On October 4 Haverford hosted the first in a series of lectures sponsored by the Center for Peace and Global Citizenship, the Department of Economics and the newly created microfinance program. This program includes, in addition to the lecture series, two new courses in microfinance, more possibilities for internships in the field and a conference on microfinance, which is scheduled to be held next year Haverford.
Visiting Assistant Professor of Economics and Microfinance Program Coordinator Shannon Mudd, who introduced the evening’s speaker, said that the program was “not just a cheerleader,” but that he is planning for it to make contributions to the quickly evolving field.
The night’s speaker was Sashi Selvendran. Currently she works for Mennonite Economic Development Associates (MEDA), but in the past she has worked for other microfinance and economic assistance institutions like Grameen Foundation, the Consultative Group to Assist the Poor (CGAP) and USAID. She got her B.A. from Vanderbilt University and her MSc from the London School of Economics. In the last year Selvendran has traveled to Nepal, Afghanistan, Sierra Leone and Rwanda for MEDA.

☆ ☆ ☆ ☆ ☆ ☆ ☆

YOUR ASSIGNMENT → List every country that the article about the microfinance lecture at Haverford says Sashi Selvendran has traveled to for MEDA in the last year.

RECORDED DATA →
☆ ☆ ☆ ☆ ☆ ☆ ☆

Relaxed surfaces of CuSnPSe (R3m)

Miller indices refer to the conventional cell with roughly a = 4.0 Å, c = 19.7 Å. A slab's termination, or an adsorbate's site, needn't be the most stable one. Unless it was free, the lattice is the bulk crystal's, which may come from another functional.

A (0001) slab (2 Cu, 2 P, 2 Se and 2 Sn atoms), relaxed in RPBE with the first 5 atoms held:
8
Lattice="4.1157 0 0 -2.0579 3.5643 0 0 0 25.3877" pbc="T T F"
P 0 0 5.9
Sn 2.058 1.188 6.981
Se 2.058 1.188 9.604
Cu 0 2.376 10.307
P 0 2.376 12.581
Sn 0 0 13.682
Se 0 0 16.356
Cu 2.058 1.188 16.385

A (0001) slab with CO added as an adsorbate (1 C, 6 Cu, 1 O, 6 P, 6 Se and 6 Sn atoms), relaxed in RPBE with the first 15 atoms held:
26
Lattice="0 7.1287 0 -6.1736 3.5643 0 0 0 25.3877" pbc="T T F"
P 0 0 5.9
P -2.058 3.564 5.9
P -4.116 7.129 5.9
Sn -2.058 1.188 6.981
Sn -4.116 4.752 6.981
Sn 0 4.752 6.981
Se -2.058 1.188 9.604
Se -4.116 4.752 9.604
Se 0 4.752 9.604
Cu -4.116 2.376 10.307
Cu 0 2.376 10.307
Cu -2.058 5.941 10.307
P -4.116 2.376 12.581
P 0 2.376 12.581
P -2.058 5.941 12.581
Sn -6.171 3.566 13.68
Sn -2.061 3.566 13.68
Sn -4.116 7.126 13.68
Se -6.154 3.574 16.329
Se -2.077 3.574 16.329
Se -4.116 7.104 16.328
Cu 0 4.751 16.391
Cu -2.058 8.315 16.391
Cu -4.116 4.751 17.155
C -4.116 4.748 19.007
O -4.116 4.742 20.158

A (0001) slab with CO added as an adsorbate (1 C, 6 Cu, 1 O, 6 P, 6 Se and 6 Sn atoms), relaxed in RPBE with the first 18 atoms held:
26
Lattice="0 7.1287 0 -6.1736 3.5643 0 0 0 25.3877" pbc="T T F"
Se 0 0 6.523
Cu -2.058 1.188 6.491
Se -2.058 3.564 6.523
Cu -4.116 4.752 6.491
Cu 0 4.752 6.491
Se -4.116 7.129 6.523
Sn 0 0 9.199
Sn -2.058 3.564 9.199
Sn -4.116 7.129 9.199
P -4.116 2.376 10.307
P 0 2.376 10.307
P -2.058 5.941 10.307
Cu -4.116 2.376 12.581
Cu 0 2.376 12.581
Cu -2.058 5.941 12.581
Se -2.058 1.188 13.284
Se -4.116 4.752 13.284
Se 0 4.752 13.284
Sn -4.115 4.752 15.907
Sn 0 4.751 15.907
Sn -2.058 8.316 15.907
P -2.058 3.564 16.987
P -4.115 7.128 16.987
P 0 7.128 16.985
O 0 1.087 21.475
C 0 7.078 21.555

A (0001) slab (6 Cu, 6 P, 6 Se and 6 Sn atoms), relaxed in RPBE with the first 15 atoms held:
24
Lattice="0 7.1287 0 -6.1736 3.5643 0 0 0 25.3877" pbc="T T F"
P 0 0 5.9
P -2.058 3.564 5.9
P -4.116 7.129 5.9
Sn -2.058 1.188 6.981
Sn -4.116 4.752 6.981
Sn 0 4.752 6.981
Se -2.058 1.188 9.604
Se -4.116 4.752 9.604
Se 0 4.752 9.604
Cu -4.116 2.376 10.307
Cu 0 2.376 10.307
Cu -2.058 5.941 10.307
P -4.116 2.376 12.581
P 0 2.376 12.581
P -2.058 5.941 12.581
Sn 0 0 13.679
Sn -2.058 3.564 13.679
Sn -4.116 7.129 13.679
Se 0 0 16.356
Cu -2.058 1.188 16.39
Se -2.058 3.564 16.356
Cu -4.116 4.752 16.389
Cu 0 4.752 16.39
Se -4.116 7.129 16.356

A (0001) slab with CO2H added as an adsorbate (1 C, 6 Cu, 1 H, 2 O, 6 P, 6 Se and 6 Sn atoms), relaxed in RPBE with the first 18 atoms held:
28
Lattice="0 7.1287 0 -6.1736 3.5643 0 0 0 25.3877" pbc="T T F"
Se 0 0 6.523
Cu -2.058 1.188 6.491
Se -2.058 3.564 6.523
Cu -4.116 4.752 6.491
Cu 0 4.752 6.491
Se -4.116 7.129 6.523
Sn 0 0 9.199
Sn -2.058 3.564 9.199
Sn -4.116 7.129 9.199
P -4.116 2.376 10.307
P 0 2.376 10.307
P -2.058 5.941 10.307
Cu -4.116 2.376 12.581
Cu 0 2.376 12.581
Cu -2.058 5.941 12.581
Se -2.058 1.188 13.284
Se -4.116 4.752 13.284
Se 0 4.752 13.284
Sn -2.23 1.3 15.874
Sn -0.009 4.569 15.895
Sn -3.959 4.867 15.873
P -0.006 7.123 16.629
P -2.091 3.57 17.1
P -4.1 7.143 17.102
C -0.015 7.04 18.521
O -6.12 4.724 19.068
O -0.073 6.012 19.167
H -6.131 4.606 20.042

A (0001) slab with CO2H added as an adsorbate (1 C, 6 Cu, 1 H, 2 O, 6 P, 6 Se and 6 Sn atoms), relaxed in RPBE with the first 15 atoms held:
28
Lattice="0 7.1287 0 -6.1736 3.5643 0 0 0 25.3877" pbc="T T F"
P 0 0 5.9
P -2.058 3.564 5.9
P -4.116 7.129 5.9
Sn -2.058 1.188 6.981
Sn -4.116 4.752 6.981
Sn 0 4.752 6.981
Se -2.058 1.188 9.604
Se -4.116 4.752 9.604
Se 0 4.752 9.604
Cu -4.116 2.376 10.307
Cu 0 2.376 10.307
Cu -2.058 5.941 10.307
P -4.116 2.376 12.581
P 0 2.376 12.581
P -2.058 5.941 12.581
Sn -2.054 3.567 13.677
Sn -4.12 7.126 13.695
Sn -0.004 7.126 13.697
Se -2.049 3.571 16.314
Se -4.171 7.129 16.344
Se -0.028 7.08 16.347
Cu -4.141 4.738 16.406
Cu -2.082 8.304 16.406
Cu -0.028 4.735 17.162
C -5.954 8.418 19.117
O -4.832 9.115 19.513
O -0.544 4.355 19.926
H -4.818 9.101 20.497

☆ ☆ ☆ ☆ ☆ ☆ ☆

ANSWER SECTION → Nepal, Afghanistan, Sierra Leone and Rwanda.